About 1.5 million people in Florida cannot vote because of a prior felony conviction. An amendment to the state’s constitution would give those folks a second chance if passed in November.

“Through the hard work of Florida voters and unwavering dedication of a truly grassroots movement, we have reached a historic milestone and have officially placed the Second Chances Voting Restoration Amendment on the ballot,” Desmond Meade, chair of Floridians for a Fair Democracy said in a press release. “Voters took matters in their own hands to ensure that their fellow Floridians, family members, and friends who’ve made past mistakes, served their time and paid their debts to society are given a second chance and the opportunity to earn back their ability to vote.”

Florida is one of only four states with a lifetime ban on voting. The amendment specifies people must complete their entire sentences, and it also excludes people convicted of murder and a felony sexual offense.

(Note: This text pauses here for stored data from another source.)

{"compound": "BaCaZnAs2", "space_group": "Cmc21", "method": "ML-r2SCAN+rVV10 and r2SCAN", "effective LO phonon energy ħω_LO [meV]": 24}
{"compound": "K4(OH)3Cl", "space_group": "P2_1/m", "method": "ML-r²SCAN", "effective LO phonon energy ħω_LO [meV]": 36}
Properties predicted by machine learning for materials that may not exist:

Mn2 Nb5 Ta1 [I4/mmm, tetragonal] / ML-r2SCAN / elastic constant (C11): 265 GPa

Estimates, from a fitted model

The room-temperature ML-estimated bulk modulus in DyO3Rh (Pnma) is 202 GPa.
The room-temperature ML-estimated bulk modulus in LuSbAu2 is 104 GPa.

compound, space group, theory, ideal solar cell efficiency for a 0.5 μm thick absorber with direct absorption only [%]
CsYS2, R-3m, ML-r2SCAN+rVV10 shifted to the HSE06 gap, 0
InZrTaN₄, C2/m, ML-r2SCAN shifted to the HSE06 gap, 16
BaCa2MgS4, Pccm, ML-r2SCAN+rVV10 shifted to the HSE06 gap, 1
RaEuBr₄, C2/c, ML-r2SCAN+rVV10 shifted to the HSE06 gap, 2
C10H10O2S2, P21, ML-r2SCAN shifted to the HSE06 gap, 0
Mg₂CdPoO₆, Fm3̄m, ML-r2SCAN shifted to the HSE06 gap + SOC, 16
LiGaTeS, Cc, ML-r2SCAN shifted to the HSE06 gap, 3
ScNbO₄, Pnc2, ML-r2SCAN shifted to the HSE06 gap, 0
Rb₄Bi₂O₅, Cm, ML-r2SCAN shifted to the HSE06 gap, 0
K2SrPu2O7, I4/mmm, ML-r2SCAN shifted to the HSE06 gap, 4
Fr₅Li₂Ag₃N₁₀O₃₀, Cm, ML-r2SCAN shifted to the HSE06 gap, 0
Zn2Hg2I3Br2Cl3, P-1, ML-r2SCAN+rVV10 shifted to the HSE06 gap, 3
KSr₂SbO₅, P6₃/mmc, ML-r2SCAN shifted to the HSE06 gap, 0
C₁₃H₁₀Cl₂N₂PdTe, P1̄, ML-r2SCAN+rVV10 shifted to the HSE06 gap, 11
PoTe₂Pb₃, I4₁/amd, ML-r2SCAN shifted to the HSE06 gap, 14
RbDySeS, C2/m, ML-r2SCAN+rVV10 shifted to the HSE06 gap, 1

Estimates, from a fitted model

Columns: ML-estimated lattice contribution to the thermal conductivity [W/(m K)]; ML-estimated highest optical mode frequency [cm⁻¹]; ML-estimated bulk modulus B [GPa]; ML-estimated enthalpy of formation ΔH_f [eV per atom]; ML-estimated thermal conductivity [W/(m K)]
Pt2P2Tm = 4.37 463 170 -1.04 17
HoSiAu = 5.8 297 110 -0.84 4.8
HfCoBi = 8.7 213 130 -0.44 9
MnGa0.02Cu2GeTe3.98 = 2.50 239 49 -0.24 2.3
LaMn0.93Sb1.75In0.25 = 1.19 196 55 -0.84 1.4
GaGeO3 = 18.4 789 140 -2.00 18
La0.712Gd0.178Fe4Sb12.02 = 1.36 254 90 -0.22 1.7
Na7P3S11 = 0.85 599 24 -1.02 1.3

“Now is the time to return the ability to vote to Floridians who have done their time and paid their debts,” the campaign’s website reads. “These are our family members, friends, and neighbors who have earned the opportunity to participate in and give back to their communities. It’s simply the right thing to do.”

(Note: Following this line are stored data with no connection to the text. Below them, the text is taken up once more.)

Output of a DFT surrogate (not calculations):

Within ML-r2SCAN meta-GGA, PtSn4Te2 (#164) is found to have a ρλ along the worst axis of 42.0 ×10⁻¹⁶ Ω m².
Within ML-r2SCAN meta-GGA, La3Cu2Te7 (R-3m) is found to have a ρλ along the worst axis of 252 ×10⁻¹⁶ Ω m².
Ag6ZnGa8 (#12) was studied in ML-r2SCAN meta-GGA, where its ρλ along the worst axis equals 16.0 ×10⁻¹⁶ Ω m².
Y14Sn3Ge5 (#194) was studied in ML-r2SCAN meta-GGA, where its ρλ along the worst axis equals 64 ×10⁻¹⁶ Ω m².
ZnAlPb (#150) was studied in ML-r2SCAN meta-GGA, where its ρλ along the worst axis equals 19.2 ×10⁻¹⁶ Ω m².
Within ML-r2SCAN meta-GGA, Ca2Cu4ZnSn3 (#115) is found to have a ρλ along the worst axis of 16.6 ×10⁻¹⁶ Ω m².
PrRh4B4 (P42/nmc) was studied in ML-r2SCAN meta-GGA, where its ρλ along the worst axis equals 17.8 ×10⁻¹⁶ Ω m².
Within ML-r2SCAN meta-GGA, La2Au3Sb (#69) is found to have a ρλ along the worst axis of 76 ×10⁻¹⁶ Ω m².
Cu2MoAl (P4/mmm) was studied in ML-r2SCAN meta-GGA, where its ρλ along the worst axis equals 13.3 ×10⁻¹⁶ Ω m².
VCoPt3 (#15) was studied in ML-r2SCAN meta-GGA, where its ρλ along the worst axis equals 19.3 ×10⁻¹⁶ Ω m².
Within ML-r2SCAN meta-GGA, Ba4Pt3 (#12) is found to have a ρλ along the worst axis of 48.4 ×10⁻¹⁶ Ω m².
La4Pt2Si (C2/m) was studied in ML-r2SCAN meta-GGA, where its ρλ along the worst axis equals 36.7 ×10⁻¹⁶ Ω m².
Within ML-r2SCAN meta-GGA, CaAu3 (#166) is found to have a ρλ along the worst axis of 21.5 ×10⁻¹⁶ Ω m².
Within ML-r2SCAN meta-GGA, La2Pd2Zn (#71) is found to have a ρλ along the worst axis of 20.4 ×10⁻¹⁶ Ω m².
Within ML-r2SCAN meta-GGA, MoPdCu (#107) is found to have a ρλ along the worst axis of 12.9 ×10⁻¹⁶ Ω m².
Within ML-r2SCAN meta-GGA, AlV4N2S (#25) is found to have a ρλ along the worst axis of 60 ×10⁻¹⁶ Ω m².
BaLu4Sn4Se (#59) was studied in ML-r²SCAN+rVV10, where its ρλ along the worst axis equals 112 ×10⁻¹⁶ Ω m².
Within ML-r2SCAN meta-GGA, Ru3SbO (#26) is found to have a ρλ along the worst axis of 60 ×10⁻¹⁶ Ω m².
Ba8InCu2Ag6Ge3 (I4/mmm) was studied in ML-r2SCAN meta-GGA, where its ρλ along the worst axis equals 103 ×10⁻¹⁶ Ω m².
Within ML-r2SCAN meta-GGA, NbRh6Ag5 (#65) is found to have a ρλ along the worst axis of 16.1 ×10⁻¹⁶ Ω m².
Lu5TiVNi5 (#65) was studied in ML-r2SCAN meta-GGA, where its ρλ along the worst axis equals 33.6 ×10⁻¹⁶ Ω m².
Within ML-r2SCAN meta-GGA, La2NiRuGa4 (#38) is found to have a ρλ along the worst axis of 22.8 ×10⁻¹⁶ Ω m².
La4Ru2Ir (#9) was studied in ML-r2SCAN meta-GGA, where its ρλ along the worst axis equals 58 ×10⁻¹⁶ Ω m².
Within ML-r2SCAN meta-GGA, Ba2Bi5Ga3 (#115) is found to have a ρλ along the worst axis of 199 ×10⁻¹⁶ Ω m².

According to the ACLU of Florida 6.1 million people in the U.S. have permanently lost their right to vote with Florida accounting for about 25 percent of them.

“As a result, one in ten Floridians are shut out of our democracy,” their website reads.

Currently the only way to have your rights, which includes voting, restored in Florida is to ask for clemency from the state. When Charlie Crist was the Republican governor of Florida, he restored those rights to about 155,000 people during his four years.

Meanwhile Rick Scott, his Republican successor halted the program and in his almost 8 years in office has only restored the rights to about 2,500 people. Clemency also allows a person to serve on a jury, and run for office. The second chances amendment only applies to voting.